Reptile, authored by attorney Don Keenan and former theater director David Ball, relies on the triune brain theory work of Paul MacLean, which has been debunked by neuroscientists around the world. It turns out MacLean’s theory of the brain was simply wrong. Fortunately for Keenan and Ball, Reptile devotes all of two pages to “explaining” the science that the book relies upon, which in some respects, allows them to escape the book’s faulty, “scientific” foundation. I’ve written before that perhaps Keenan and Ball meant for Reptile to serve as more of a metaphor than an actual scientific foundation even though that is not what they indicate in the book. Notably, while the neuroscience Reptile claims to rely upon is fundamentally wrong, it is hard to dispute that fear has an impact on the way humans think about and perceive things. My colleague Scott Herndon recently wrote an interesting blog about the role of fear in juror decision-making. However, as Scott points out, fear cuts both ways. It can lead to a prosecutorial mindset that favors the plaintiff, but it can also lead to victim blaming since the latter often offers jurors the most psychologically-satisfying way of convincing themselves that they would never suffer the same fate as the plaintiff (i.e. “I would never make the kinds of poor decisions that the plaintiff made”). This makes fear an unreliable appeal at best.

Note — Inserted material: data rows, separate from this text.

Relaxed structures: Pb3Se2Te

The amount of As in Pb3Se2Te was varied, by putting it in place of one Se atom (site 2 of 2) in cells of 36, 24 and 12 atoms. In each cell the atoms and the lattice relaxed.

As substituting for Se (site 2 of 2) in Pb3Se2Te (C2/m), 8.33% As, relaxed in LDA:
36
Lattice="-4.3304 1.9773 -8.4505 2.1659 -9.4612 -0.0331 -8.6926 -1.9837 8.4653" pbc="T T T"
Se -4.346 -7.917 -6.356
Pb -4.289 -4.999 -5.513
Se -4.342 -1.998 -4.915
Pb -2.158 -8.395 -4.245
As -2.169 -5.506 -3.559
Se -6.51 -5.516 -3.536
Pb -2.171 -2.573 -2.937
Pb -6.506 -2.463 -2.903
Se -6.511 0.423 -2.125
Se -2.167 0.431 -2.128
Pb -8.688 -6.08 -1.574
Pb -4.272 -6.065 -1.592
Pb -0.051 -6.094 -1.633
Te -8.689 -3.055 -0.697
Te -4.342 -3.056 -0.701
Te 0.002 -3.04 -0.71
Pb -8.669 -0.001 -0.008
Pb -4.317 -0.001 -0.004
Pb -0.018 0.002 -0.017
Te -10.869 -6.404 0.7
Te -6.513 -6.422 0.694
Te -2.17 -6.427 0.693
Pb -10.872 -3.388 1.569
Pb -6.52 -3.395 1.564
Pb -2.161 -3.384 1.558
Se -8.69 -9.88 2.103
Se -4.35 -9.89 2.105
Pb -8.744 -7.01 2.904
Pb -4.342 -6.997 2.899
Se -8.693 -3.942 3.543
Se -4.342 -3.949 3.538
Pb -2.175 -10.442 4.193
Pb -8.692 -0.996 4.235
Se -6.522 -7.489 4.901
Pb -6.525 -4.459 5.545
Se -6.523 -1.561 6.329

As substituting for Se (site 2 of 2) in Pb3Se2Te (C2/m), 12.5% As, relaxed in LDA:
24
Lattice="-8.6174 -0.0195 -0.0059 4.3075 2.0063 -8.4725 2.133 -9.4735 -0.0139" pbc="T T T"
Te -2.171 -4.426 -7.8
Te 2.135 -4.421 -7.746
Pb -2.168 -1.408 -6.915
Pb 2.161 -1.385 -6.903
Se -0.019 -7.911 -6.365
Se 4.283 -7.899 -6.357
Pb -4.277 -5.003 -5.538
Pb -0.068 -5.034 -5.547
Se -4.312 -1.995 -4.93
Se -0.001 -1.958 -4.928
Pb 2.126 -8.472 -4.253
Pb -2.172 -8.404 -4.248
As -2.169 -5.517 -3.557
Se 2.135 -5.51 -3.547
Pb -2.162 -2.583 -2.94
Pb 2.152 -2.469 -2.917
Se -6.464 0.413 -2.143
Se -2.152 0.427 -2.142
Pb -4.274 -6.081 -1.606
Pb -0.073 -6.11 -1.603
Te -4.31 -3.053 -0.702
Te 0 -3.046 -0.707
Pb -2.167 -9.472 -0.021
Pb -0.019 0.005 -0.029

As substituting for Se (site 2 of 2) in Pb3Se2Te (C2/m), 25% As, relaxed in LDA:
12
Lattice="-4.3106 0 0 0 -1.9688 8.4111 2.1553 9.4497 0.0396" pbc="T T T"
Te 0 3.064 0.718
Pb 0 6.062 1.591
Se -2.155 -0.42 2.119
Pb -2.155 2.451 2.967
Se -2.155 5.488 3.56
Pb 0 -0.915 4.214
As 0 1.981 4.905
Pb 0 4.896 5.525
Se 0 7.926 6.338
Pb -2.155 1.407 6.791
Te -2.155 4.458 7.753
Pb 0 -1.947 8.389
Relaxed crystal structures

Zr2NbC3 (Pnma), relaxed in r2SCAN:
{"group": "Pnma", "cell": {"a": 6.544, "b": 4.632, "c": 9.813}, "sites": [["Zr", "4c", 0.1239, 0.25, 0.2492], ["Zr", "4c", 0.1269, 0.25, 0.9167], ["Nb", "4c", 0.1245, 0.25, 0.5836], ["C", "4c", 0.3688, 0.25, 0.4196], ["C", "4c", 0.3754, 0.25, 0.7502], ["C", "4c", 0.3801, 0.25, 0.0805]]}

Ta3NbC4 (Cmmm), relaxed in r2SCAN:
{"group": "Cmmm", "cell": {"a": 6.315, "b": 8.939, "c": 3.159}, "sites": [["Ta", "2a", 0, 0, 0], ["Ta", "4f", 0.25, 0.25, 0.5], ["Nb", "2b", 0.5, 0, 0], ["C", "4h", 0.2469, 0, 0.5], ["C", "4i", 0, 0.2483, 0]]}

TaNb2C2 (R-3m), relaxed in r2SCAN:
{"group": "R-3m", "cell": {"a": 3.152, "c": 22.476}, "sites": [["Ta", "3a", 0, 0, 0], ["Nb", "6c", 0, 0, 0.2216], ["C", "6c", 0, 0, 0.3914]]}

HfNbC (Pmn21), relaxed in r2SCAN:
{"group": "Pmn2_1", "cell": {"a": 3.246, "b": 5.212, "c": 5.378}, "sites": [["Hf", "2a", 0, 0.0274, 0], ["Nb", "2a", 0, 0.4727, 0.3687], ["C", "2a", 0, 0.7404, 0.686]]}

HfNbC (Imma), relaxed in r2SCAN:
{"group": "Imma", "cell": {"a": 6.689, "b": 6.526, "c": 8.346}, "sites": [["Hf", "8h", 0, 1.0096, 0.2703], ["Nb", "8i", 0.2229, 0.25, -0.0028], ["C", "4a", 0, 0, 0], ["C", "4c", 0.25, 0.25, 0.25]]}

HfNbC (P4/nmm), relaxed in r2SCAN:
{"group": "P4/nmm", "origin": 2, "cell": {"a": 3.339, "c": 7.999}, "sites": [["Hf", "2c", 0.25, 0.25, 0.8609], ["C", "2c", 0.25, 0.25, 0.1429], ["Nb", "2c", 0.25, 0.25, 0.4105]]}

HfNbC (P4/nmm), no spin, relaxed in r2SCAN:
{"group": "P4/nmm", "origin": 2, "cell": {"a": 3.301, "c": 16.109}, "sites": [["Hf", "2c", 0.25, 0.25, 0.07], ["Hf", "2c", 0.25, 0.25, 0.7898], ["C", "2c", 0.25, 0.25, 0.2175], ["C", "2c", 0.25, 0.25, 0.9271], ["Nb", "2c", 0.25, 0.25, 0.3495], ["Nb", "2c", 0.25, 0.25, 0.5505]]}

Hf2NbC2 (C2/c), relaxed in r2SCAN:
{"group": "C2/c", "cell": {"a": 5.554, "b": 9.823, "c": 5.548, "beta": 108.13}, "sites": [["Hf", "4e", 0, 0.0747, 0.25], ["Hf", "4e", 0, 0.7525, 0.25], ["Nb", "4e", 0, 0.4387, 0.25], ["C", "8f", 0.2449, 0.4162, 0.0005]]}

We had the fortune last year to conduct a fascinating study with over 2,000 mock jurors that examined the psychological and emotional influences that drive “nuclear” verdicts, which are generally defined as verdicts where the jury awards $10M or more. We looked at numerous factors, but we were particularly interested in fear appeals as proposed by Reptile. Notably, we found no relationship between mock jurors’ fears that they could suffer the same fate as the plaintiff and their subsequent damage awards. We tested this across ten different cases and the relationship was not confirmed in any of those ten cases. This is notable because there does not appear to be any other research out there that has examined the relationship between fear appeals as proposed by Keenan and Ball and verdict outcomes.

Furthermore, in that same research, we repeatedly found that anger, not fear, was driving nuclear verdicts. This anger manifested itself in a variety of ways but was the most consistent emotional factor related to damages. What was clear from our research is that jurors have beliefs about the way things should be and get angry when a defendant violates those “rules.” The greater the anger, the larger the verdict. The research suggested that jurors adopt a principled approach to most cases. Consequently, Rick Friedman and Patrick Malone’s Rules of the Roads seems to better capture the driving factors behind headline verdicts than Reptile. To be clear, I’m not necessarily suggesting that the tactics outlined in Rules of the Road are effective. Instead, our research shows that the foundation upon which the book is written appears to be valid based upon the objective data.

Consequently, both plaintiff and defense attorneys should move away from the popularity of Reptile and its fear appeals and instead focus on the violation of core principles (and the anger derived from those basic violations) as the key factor driving nuclear verdicts. This is where jurors are triggered and should be the primary focus of all parties involved.